▶ **Instructions to follow**
Check each line of the material below for "sheet", then copy the ones that contain it.

▶ **Raw data**
Computed values

| crystal | system | method | remark | result |
|---|---|---|---|---|
| ZrCp(NMe2)3 adsorbed on hydroxylated anatase TiO2(001), with 4.7 terminal OH per nm² | molecularly adsorbed at 0.78 per nm² | r2SCAN+rVV10 | not checked against measurements; the real surface's reconstruction is left out; at best metastable, as a reacted form is lower in r2SCAN+rVV10 | binding energy to the surface (negative if bound) -1.16 eV |
| Li–Se pair (neutral atoms, isolated) | lowest electronic state found, relative to the separated-atom limit | scalar-relativistic CCSD(T) | not checked against measurements | pair interaction energy at an interatomic distance of 0.1 Å 7175.6 eV; pair interaction energy at an interatomic distance of 0.125 Å 4988.0 eV; pair interaction energy at an interatomic distance of 0.15 Å 3615.9 eV; pair interaction energy at an interatomic distance of 0.2 Å 2059.4 eV; pair interaction energy at an interatomic distance of 0.25 Å 1277.5 eV; pair interaction energy at an interatomic distance of 0.3 Å 852.3 eV |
Crystal, Symmetry, Case, Theory, Electron affinity [eV], expt.
(010) PtPdSe2S2 surface, P21/c, thickness t = 5.6 Å, DFT-LDA, 5.1, -
(001) monoclinic ZrO2 surface, P21/c, thickness t = 10.4 Å, HSE06@PBE, 2.8, ZrO2 (phase not stated): electron affinity 2.07 eV
H4MgCdO4, C2/m, "sheet, 2 layers thick", DFT (PBE), 1.6, -
paralaurionite (HPbOCl), -, "sheet, 2 layers thick", LAK, 2.6, -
{"compound": "InGaAl2O6", "space_group": "R3", "method": "WC", "theoretical smallest valence-to-conduction band gap at the same k-point [eV]": 3.003}
{"compound": "CdMgS₄Zn₂", "space_group": "Pm", "system": "cell parameters taken from MgCdZn₂Se₄", "method": "RPBE+D3", "theoretical smallest valence-to-conduction band gap at the same k-point [eV]": 1.635}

* Al3GaS6 [Cm]: SevenNet-0 (machine-learned potential) mean atomic volume 25.0 Å3/atom
* Sc4Ti2Zn7 [R3m]: GGA-PBEsol mean atomic volume 16.7 Å3/atom
* RuRhCoNi2 [Cm]: GGA-PBEsol mean atomic volume 11.6 Å3/atom
* KLiCu2Cl4 [I222]: r²SCAN mean atomic volume 23.7 Å3/atom
* Mn12Ge2SnSi [Fm-3]: r2SCAN+rVV10 mean atomic volume 15.0 Å3/atom
* La3Ni3Ge2 [Cmcm]: r²SCAN mean atomic volume 22.2 Å3/atom
* Fe2Si8As3P5 [P1]: r²SCAN mean atomic volume 16.6 Å3/atom
* Hf2Mo3Ge4 [P21/c]: PET-OMAD-S (machine-learned potential) mean atomic volume 16.2 Å3/atom
* MgGeAsP [I212121]: LDA mean atomic volume 22.6 Å3/atom
* HfAuCuIn [F-43m]: GGA-PBEsol mean atomic volume 17.4 Å3/atom
* BeCu2GeSe4 [Amm2]: r²SCAN mean atomic volume 20.4 Å3/atom
* Ir4Co [R-3m]: GGA-PBEsol mean atomic volume 13.4 Å3/atom
* LaPtAuAl2 [P4/nmm]: PET-OMAD-S (machine-learned potential) mean atomic volume 19.7 Å3/atom
* K5PdAgO2 [P4/mmm]: r²SCAN mean atomic volume 29.0 Å3/atom
* WMo2CrC4 [Pmm2]: GGA-PBEsol mean atomic volume 9.7 Å3/atom
* Y4Ir2Pd [C2/m]: HISS mean atomic volume 22.7 Å3/atom
* Ru2Rh2Co3 [Cm]: GGA-PBEsol mean atomic volume 12.4 Å3/atom
* orthorhombic perovskite ScAlO3: r2SCAN+D3(BJ)-ATM mean atomic volume 9.2 Å3/atom [measured: volume 9.30 Å³/atom (293 K, diffraction)]
* Hf2Au2In [P42/mnm]: MACE-MPA-0 (machine-learned potential) mean atomic volume 20.3 Å3/atom
* BaMg2AuZn [I4mm]: PET-OMat-S (machine-learned potential) mean atomic volume 26.1 Å3/atom
* VCuAu [Ama2]: GGA-PBEsol mean atomic volume 13.9 Å3/atom
* InGaAlP3 [Cmc21]: HSE06 mean atomic volume 22.1 Å3/atom
* Sr3CaZr4O12 [Pm]: PET-MAD-S 1.6 (machine-learned potential) mean atomic volume 13.6 Å3/atom
* Mo8AlCdGe2C4 [Imm2]: r²SCAN mean atomic volume 13.6 Å3/atom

▶ **Solution below**
H4MgCdO4, C2/m, "sheet, 2 layers thick", DFT (PBE), 1.6, -
paralaurionite (HPbOCl), -, "sheet, 2 layers thick", LAK, 2.6, -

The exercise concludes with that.